MEMORANDUM OF DECISION
The claimant Gayle R. Cimino, acting pro se, was denied unemployment compensation benefits by the defendant Administrator, Unemployment Compensation Commission. The claimant appealed the decision to Referee who conducted a hearing and affirmed the decision of the Administrator. The claimant then appealed to the Board of Review who affirmed the decision of the Referee. Thereafter, the claimant appealed to this court.
The board found that the claimant voluntarily terminated her employment and was therefore ineligible for benefits. This termination of employment must be viewed through the lens of the statutory mandate which is underscored by our Supreme Court's holding. The legislature has mandated that the provisions of the unemployment compensation laws “shall be construed, interpreted and administered in such manner as to presume coverage, eligibility and nondisqualification in doubtful cases.” General Statutes § 31-274(c). Indeed this legislative mandate was underscored by the Supreme Court of Connecticut when the court held that in making unemployment compensation determinations, the court takes as its “starting point the fact that the act is remedial and, consequently, should be liberally construed in favor of the beneficiaries.” Mattatuck Museum-Mattatuck Historical Society v. Administrator, 238 Conn. 273, 278 (1996).
With respect to terminating one's employment because of working conditions, those conditions must have “had a significantly adverse effect upon the individual ․ and ․ the individual expressed [her] dissatisfaction regarding the working condition to [her] employer and unsuccessfully sought a remedy through those means reasonably available to her before leaving her employment ․” (emphasis supplied) Regulations § 31-236-22 (1997).

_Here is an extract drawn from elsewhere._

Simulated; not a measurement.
{"formula": "Y4ScS4", "space_group": "I4/m", "property": "orbital make-up of the electronic states", "method": {"name": "r²SCAN, with Löwdin's projections of the states", "program": "our DFT code", "known_error": "In our tests on 61 crystals, our DFT code and VASP agreed within 0.05 eV on a centre and 1 point on a share nine times in ten, but another choice of orbitals often changes a share by 10 to 60% of itself, and typically moves a centre by 0.1 eV, or by 0.3 for an early metal's d and 0.7 for a metal's p."}, "notes": ["Our DFT code projects the states on free atoms' orbitals, made orthogonal by Löwdin's method, and our own script averages over energy, so counts and shares are approximate.", "A shell's centre is the mean energy of the middle 80% of its filled states, over all its element's atoms, and its marks are the means around their 10% and 90% points. Its count includes its share of the bonds, so a formally empty shell has one too.", "Energies are from the Fermi level, and states are counted down to −17 eV. A shell may have gaps between its marks, so its centre is a mean and needn't be a level. Weight in a distant band can pull a mark far out, and the centre too.", "Densities of states are of both spins, and are converged to about 5%, except beside narrow peaks and in dips. Those at the Fermi level are averaged over about 0.1 eV, so beside a steep edge they take in its tail.", "The rest of the states lies in shells that aren't named, such as most elements' outer s, or in no orbital, as between the atoms. Most metals' empty p shells aren't projected on, so their neighbours' counts and shares take in part of that weight.", "The d shells of Y and Sc are wide enough to take in part of the neighbours' states, so their weight in the filled states and at the Fermi level can be too high."], "values": {"filled_shells": {"Y 4d": {"electrons_per_atom": 2.2, "centre_eV": null, "lower_mark_eV": null, "upper_mark_eV": -0.3}, "Sc 3d": {"electrons_per_atom": 1.9, "centre_eV": -2.17, "lower_mark_eV": -7.5, "upper_mark_eV": -0.1}, "S 3p": {"electrons_per_atom": 4.6, "centre_eV": -5.44, "lower_mark_eV": -6.5, "upper_mark_eV": -4.6}}, "states_at_the_fermi_level_per_eV_per_atom": 0.63, "mean_states_per_eV_per_atom_in_ranges_from_the_fermi_level": {"−1.5 to 0 eV": 0.48, "−0.3 to 0 eV": 0.58, "0 to 0.3 eV": 0.59, "0 to 1.5 eV": 0.62}, "shares_at_the_fermi_level_percent": {"Y 4d": 58, "Sc 3d": 27, "S 3p": 5, "the rest": 10}, "states_at_the_fermi_level_per_eV_per_atom_of_its_element": {"Y 4d": 0.82, "Sc 3d": 1.53, "S 3p": 0.076}}, "structure": {"cell": {"a": 8.514, "c": 5.487}, "sites": [["Y", "8h", 0.2016, 0.4015, 0], ["Sc", "2a", 0, 0, 0], ["S", "8h", 0.0953, 0.7072, 0]], "relaxed_in": "r²SCAN", "starting_structure": "a calculated one from the Alexandria database"}, "ground_state": {"method": "r²SCAN", "program": "our DFT code", "energy_above_hull_meV_per_atom": 48, "magnetic_order": "none"}, "notes_on_the_results": {"notes": ["Part of Y 4d lies far down, among the s bands, which pull its lower mark down to −10.6 eV, and can pull its centre too, which comes out at −3.40 eV, so neither is given as a value.", "Within 1.5 eV of the Fermi level the density of states, per eV and atom and averaged over about 0.1 eV, is highest (0.99) at the upper end of that range. Within 1.5 eV of the Fermi level it is lowest (0.27) at −1.00 eV."]}, "run_times": {"this_property": ["Our DFT code, r²SCAN single point with density of states (9 atoms, 8×8×8 k-mesh, 14×14×14 k-mesh for the density of states): 26 s on 16 vCPUs (AMD EPYC)."]}}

In the present case, the claimant did not take her concerns to the employer, but rather left her employment and sought compensation which was denied to her. The claimant alleges the following: “(A) The entire office was extremely cold to the point that you needed to wear your coat all day. This was every day. The ladies room had no heat, except for a small electric heater that could not be turned on because it blew fuses which would crash everyone's computer. The bathroom was the same temperature as the outdoors. (B) My supervisor provided me with a chair that was missing an arm. There was just a metal piece that was where the arm should have been. (C) There were buckets on the floor in different places to catch leaks from the ceiling. One was in front of the fax machine, one was in front of the door to where the copier was kept. The buckets were usually pretty full with whatever was coming from the ceiling. (D) On Saturdays we worked from 10:00 a.m. until 6:00 p.m. I was expected to sit at my desk and continue working as I ate my lunch. (E) The kitchen where the microwave and the refrigerator were located was filthy.”
If these conditions were found to be true, it would not have been necessary for the claimant to have brought them to the attention of the employer because they were perverse. In other words, if it was merely one or two working conditions which might have been corrected by the employer, the employee would then have been under an obligation to attempt to have the employer correct the condition. However when the fabric of the working environment is generally in a deplorable condition, the employee should not be expected to confront the employer in the hope to have the employer correct the intolerable working conditions.
The Board of Review is reversed and this matter is remanded for further proceedings.
Robert I. Berdon
Judge Trial Referee
Berdon, Robert I., J.T.R.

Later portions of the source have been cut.